Now we have a problem, because the specified voltage pattern is inconsistent
with the assumptions. The voltage distribution is about what you would expect
for a traveling wave in a waveguide ... but the Subject: line suggests DC. So
where's the gag? Is it not Laplace? Is it not DC? Is it not a waveguide? Is
it not green? Does it have less than 6 wheels?

I'm not trying to be nitpicky here. The first time I read the question, I
thought the waveguide was much larger than the plates, i.e. the plates were
just little antennas sticking into the waveguide to launch the wave. I assumed
that the switch from "waveguide" terminology to "plate" terminology must mean
something. It was only after seeing the intended solution that I was able to
work backward and figure out what the question must have been.

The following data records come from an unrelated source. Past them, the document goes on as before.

formula; space group; case; functional; remark; result; measured
CdK4P2; R-3m, No. 166; +1.6% [11-20] uniaxial strain; GGA-PBEsol; doubtful; "mean electronic relative permittivity 4.982; long-wavelength refractive index (mean over directions) 2.232"; -
PtCoFe6; P4/mmm, No. 123; -; PET-OMat-S (machine-learned potential); without LO-TO splitting; top optical phonon 278 cm⁻¹; -
ordered Sn0.5Si0.5O2; Cmmm, No. 65; pressurized to 4 GPa; GGA-PBE; -; computed smallest direct gap 2.040 eV; -
cubic LaAlO3; Pm-3m; -4.5% uniaxial strain along [111], other dimensions held; GGA-PBE; -; "energy relative to the unstrained cell 30.28 meV/atom; uniaxial stress, positive in tension -20.61 GPa"; -
ordered ZnSe0.5Te0.5; P3m1, No. 156; biaxially strained by -0.5% in the (11-20) plane; PET-MAD-S 1.6 (machine-learned potential); -; lowest optical phonon at the zone centre (negative if imaginary) 50.28 cm⁻¹; -
NbLi3Te3S; R3m, No. 160; -; HSE; -; computed band gap 2.16 eV; -
NbP; P-6m2; -; GGA-PBE; -; volume 16.0 Å³ per atom; -
Sn2Au3Ag3; Pm, No. 6; -; MACE-MPA-0 (machine-learned potential); without LO-TO splitting; top optical phonon 123 cm⁻¹; -
Hf2MgO5; Cmcm, No. 63; -; GGA-PBEsol; -; mean electron mass 0.48 electron masses; -
CuPb2Tl2O6; I4/mmm, No. 139; -; GGA-PBEsol; -; computed band gap 0.00 eV; -
TiSi2C3; I-4m2, No. 119; (001)-plane biaxial strain: +2%, cell clamped out of plane; GGA-PBE; without LO-TO splitting; top optical phonon 771 cm⁻¹; -
Sb2O3; Fdd2; -; PBEsol+D3; doubtful: it relaxed to a cell whose proportions differ from the given one's by over 8%; hole mass (harmonic mean over directions) 1.521 m_e; -
Cs6O2ICl; P-6m2, No. 187; -; SevenNet-l3i5 (machine-learned potential); -; volume 41.3 Å³ per atom; -
HgPNI2; Amm2; at 4 GPa; rev-vdW-DF2; -; volume 25.7 Å³ per atom; -
NiCoFe; P3m1, No. 156; -1% [0001] uniaxial strain; LDA; -; net moment 1.51 μB per atom; unstrained Fe0.3333Co0.3333Ni0.3333 (alloy, Fm-3m): saturation moment per atom = 1.7 μB (5 K, SQUID magnetometry)
In6As3SbP2; P31m, No. 157; -3% uniaxial deformation along [0001], cell otherwise fixed; GGA-PBEsol; doubtful: the gap is so narrow that the bands may be crossed or inverted; computed band gap 0.06 eV; -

Computed values

1. Zr3AlO [Cmcm]: DFT-r2SCAN r2SCAN electron-phonon resistivity at 300 K in the lowest-resistivity direction, including any SOC correction 19.80 μΩ cm
2. trigonal Mg₂MnF₆ [P3̄1m]: Boltzmann equation in r²SCAN (remark: without scattering by spins) lattice thermal conductivity anisotropy ratio κ_max/κ_min at 300 K (BTE, r2SCAN) 1.28, 300 K lattice thermal conductivity (LTC) in the lowest-κ direction from r2SCAN Boltzmann transport calculations 6.77 W m⁻¹ K⁻¹, directionally averaged lattice contribution to the thermal conductivity at 300 K (DFT, r2SCAN) 8.01 W m⁻¹ K⁻¹
3. tetragonal BaCuTe₂ [P4/nmm]: DFT-r2SCAN volume per atom 31.1 A^3/atom
4. MgPtO3 [R3c]: DFT-HSE06 calculated electronic band gap 2.82 eV
5. SrPd4Ag8 [I4/mmm]: DFT-r2SCAN ρ_calc 9.59 g/cm³, ΔE vs. competing phases 19 meV atom⁻¹, crystal binding energy relative to isolated atoms 3.35 eV per atom, Fermi-level density of states 0.28 per eV per atom
6. orthorhombic Mn₅Ga₃ [Cmmm]: DFT-r2SCAN net spin moment 0.00 μ_B/atom
7. trigonal platinum diselenide [P3̄m1]: DFT-HSE06 calculated minimum direct band gap 1.27 eV, calculated electronic band gap Eg with SOC included 0.85 eV; vs expt.: PtSe2 (1T, P-3m1): band gap = 0.62 eV (film, bilayer, scanning tunneling spectroscopy)
8. gallium(III) nitride: strained cells' levels (r²SCAN, without spin-orbit coupling) deformation potential constant E1 for electrons 6.7 eV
First-principles data

Crystal	Space group	Theory	Bulk modulus B_0 [GPa]
monoclinic V₁₂O₂₉	C2/m	r2SCAN+U	81
cubic Li₆FeH₈	Fm3̄m	r2SCAN	42
BaPd5Si2	Immm	r2SCAN	95
tetragonal Rb₃Au₂Br	I4/mmm	r2SCAN	12
monoclinic InGa₇N₈	Cm	r2SCAN	187
Bi2NiMnO6	P21/c	r2SCAN	157
WO(PO4)	C2/c	r2SCAN+U	80
HfWN2	Pnma	r2SCAN	320
tetragonal CsNaCdS₂	I4̄m2	r2SCAN	24
tetragonal NiCd₃	P4₂/mnm	r2SCAN	76
β-magnesium molybdate	-	r2SCAN	94
monoclinic MnGa₆	P2₁/m	r2SCAN	60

InGaZnO4 in the amorphous phase, Zn atom (with a share of the trapped electrons; neighbours O at 1.92 and 1.95 Å; nearest metal Ga at 2.40 Å; 4.44 Å from the defect) at an O vacancy holding one H (charge -1; as H on metal; the missing O was bonded to 2 Ga and 2 Zn; nearest metals Zn at 2.0 Å, Ga at 2.0 Å, Zn at 2.0 Å, Ga at 2.4 Å and Zn at 3.3 Å)
functional: HSE06 ΔSCF on r2SCAN geometries
remark: not checked against measurements; a learned potential made the glass; metals trap two of the electrons, and in HSE06 such forms are almost never as stable as charge +1; without the cell's charged background, about 0.2 eV higher per unit of positive charge
ΔBE(Zn 2p) relative to the Zn mean in the defect-free film: 0.21 eV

According to PBE+D3(BJ), trigonal TiTaTe4 (No. 164) (uniaxial [11-20] strain of -3%) has a volume per atom of 24.8 Å^3/atom. According to GFN1-xTB (tight binding), orthorhombic Ge5C3 (No. 25) has a volume per atom of 15.1 Å^3/atom. According to r2SCAN, trigonal W2NbCrN4 (No. 156) ((0001) in-plane biaxial strain of -2%) has a volume per atom of 9.5 Å^3/atom. According to MACE-MPA-0 (machine-learned potential), orthorhombic Ti4CN3 (No. 65) (uniaxial [001] strain of +0.8%) has a volume per atom of 9.7 Å^3/atom. At the PBE level, orthorhombic HfTi3O8 (No. 71) ((001) in-plane biaxial strain of +2.4%) shows a volume per atom of 11.6 Å^3/atom. At the PBEsol level, trigonal Pt6GeSi2 (No. 157) (under 8 GPa) shows a volume per atom of 14.2 Å^3/atom. At the PBEsol level, hexagonal Ru11Ni (No. 187) shows a volume per atom of 13.1 Å^3/atom. According to PBE, Cu3Au-type PdAu3 has a volume per atom of 17.2 Å^3/atom. According to LDA, Mo4Se5Te3 (Pm) has a volume per atom of 21.6 Å^3/atom. According to PBEsol, tetragonal SnGeSi14 (No. 111) (uniaxial [001] strain of +4.5%) has a volume per atom of 21.4 Å^3/atom. At the PBE level, trigonal Ga2AlP3 (No. 156) (uniaxial [1-100] strain of +1.2%) shows a volume per atom of 21.3 Å^3/atom. According to PBEsol, ZrTa8AlC6 (P-6m2) (+1.6% biaxial strain in the (0001) plane) has a volume per atom of 13.3 Å^3/atom.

Simulation summary

We ran HSE06 on the complex formed by strontium replacing hafnium and tungsten replacing hafnium (Sr_Hf–W_Hf) in monoclinic HfO2 and found that its metastable donor level (1+/0) above Ev is 0.73 eV and its metastable donor level (1+/0) below Ec is 4.96 eV.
Simulation summary

* RbGaO2 [#166]: HSE06 calculated Eg^dir 4.74 eV
* Co3Si [#221]: PBE calculated band gap Eg 0.0 eV [expt.: Co3Si (phase not stated): band gap = 0 eV (metallic, no gap)]
* Cs3CdCl5 [#140]: a hybrid's calculation of manganese's light (HSE06 ΔSCF on r2SCAN+U's structure, scaled to measurement) Eem(Mn²⁺) 2.26 eV
* AcPt2Si2 [#129]: r2SCAN calculated band gap Eg 0.0 eV
* Cu3Sb4Se8 (001) surface [#6]: PBE γ_surf 0.1 J/m²
* TaOI2 (100) surface [#12]: r2SCAN+rVV10 VBM depth below vacuum 5.3 eV
* BiSnTe [#156]: r2SCAN+rVV10 mass per unit volume 7.54 g/cm^3, energy of cohesion 3.01 eV per atom
* ScPdAs (10-13) surface [#186]: r2SCAN+rVV10 γ_surf 1.4 J/m²
* TiC on 2.1 nm HfO2 and 0.5 nm SiO2, oxygen plane with 3 vacant, contact plane with 4 vacant, second plane with 2 N and 1 O: our DFT code (r2SCAN) threshold voltage -0.138 V, log₁₀ Jg -2.15 A/cm², effective workfunction 4.06 eV
* Li3Ba4PdP2 [#160]: r2SCAN ΔEf -0.8 eV per atom
* GaP, doped with 10^19.3 cm⁻³ Zn, grown at 720 °C with anion share 0.5 and 10^−1 bar of hydrogen, annealed at 550 °C: VASP (PBEsol with hybrid band edges) base-10 logarithm of the hole concentration per cm³ 18.82, acceptor transition level relative to the VBM 0.0451 eV, solid solubility as log10(atoms/cm³) 19.31, chemical potential excess over saturation -0.00195 eV
* 14-µm-thick zinc-blende BP drift layer with a doping concentration of 2×10¹⁵ cm⁻³: VASP (mBJ) voltage at breakdown 763 V, peak field Epk at the breakdown voltage 0.815 MV/cm, field at which the electron impact ionization coefficient reaches 10⁴ cm⁻¹ 1.00 MV/cm, electron drift velocity vn at electrical breakdown 1.27 10⁷ cm/s
* gallium-doped germanium with a dopant concentration of 10^19.91 cm⁻³, grown at 760 °C under a hydrogen partial pressure of 10^−1 bar and subsequently annealed at 300 °C: HSE (25% exact exchange in Si, 33% in Ge) defect energies with mass action (remark: an upper limit) log10 of the compensating charge density in cm⁻³ 12
* MoCoP (210) surface [#62]: r2SCAN γ_surf 2.0 J/m²
* CuI containing 10^17 Na atoms/cm³, grown at 350 °C and anion richness 0.7 (0 = anion-poor, 1 = anion-rich): VASP (PBEsol with hybrid band edges) base-10 logarithm of the hole concentration per cm³ 19.07, acceptor transition level relative to the VBM 0.150 eV, solid solubility as log10(atoms/cm³) 17.27, chemical potential excess over saturation -0.0338 eV
* SrMgS2 [R-3m]: r2SCAN net magnetization 0.0 μB/atom
* Ca2P2Se6 [P21/c]: PBEsol ΔSCF, scaled to measurement energy of the first 4f→5d absorption band of Ce³⁺ 2.92 eV, 5d-to-4f radiative transition energy of trivalent cerium 2.47 eV
* Li2OsO5 [I4mm]: r2SCAN with spin-orbit coupling r2SCAN overall share of conduction-band-edge spins along a single axis 50 %, valence-band-edge valley splitting calculated with r²SCAN 0.000 meV
* c-BAs: r2SCAN net magnetization 0.0 μB/atom
* M-LiTa3O8: HSE06 calculated band gap Eg 5.0 eV
* CeZr3Sb [P4/nmm]: r2SCAN+rVV10 (remark: the magnetic order is undecided) net magnetization 0.0 μB/atom
* CsBa2Au3 [#63]: PBE calculated band gap Eg 0.0 eV
* TlCa2BiO6 [R3]: r2SCAN mass per unit volume 6.87 g/cm^3, ΔE vs. competing phases 23 meV/atom, energy of cohesion 4.42 eV per atom
* LiSbO3 [#52]: r2SCAN net magnetization 0.0 μB/atom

I predict that students are going to waste huge amounts of time trying to
decode the statement of the problem. Everybody likes "rich context" problems
when the context is real enough that you can use real-world intuition. OTOH
when real-world terminology such as "waveguide" is painted onto a completely
fake problem, the more you know about the real world the less able you are to
solve the problem.

My suggestions:
-- If the problem is z-invariant, say so.
-- If the problem is t-invariant, say so.
-- If the boundary conditions are incompatible with real-world waveguides,
don't call it a waveguide.
-- If the boundary charge distribution is arbitrary and artificial, say so.
-- If the plates are coextensive with the walls, pick one set of terminology
and stick with it: either 100% plates or 100% walls. Failing that, at
least define the terms clearly enough that we can see that they are
interchangeable.
-- If *one* pair of walls is perfectly conducting and the other is not,
say so.

=====================

If the original question meant to ask for intuition about the sinh .....

1) My response to that is, what else could it be? By symmetry it has to be an
odd function. How many odd functions are there that are the solution to a
homogeneous second-order linear differential equation? The first things I
would guess are
a) straight line
b) sin
c) sinh

2) In more scientific terms:

-- This is a 2D problem. The z dimension is just there to distract the tourists.

-- The 2D Laplacian says that the curvature in the x-direction has to just
exactly cancel the curvature in the y-direction. Every point is a saddle
point. This rules out (1a) and (1b) above.

3) Perhaps even more fundamentally: The crucial "break" in the process of
solution is guessing that there might be a separation of variables such that
the solution can be written as a product of an x-function and a y-function.

There is no law that says such a factorization is possible in general. By
way of counterexample, the atomic p-orbital is certainly not factorable
into an x-function and a y-function. To say the same thing the other way:
the pseudo-waveguide situation was artfully contrived to *make* factorization
possible.

So in some sense, the main thing the question is testing is simply this:
a) Can the student decode the question?
b) Will the student be clever enough to try a product-form Ansatz? If yes,
the rest of the work is trivial. If not, things are going to get ugly.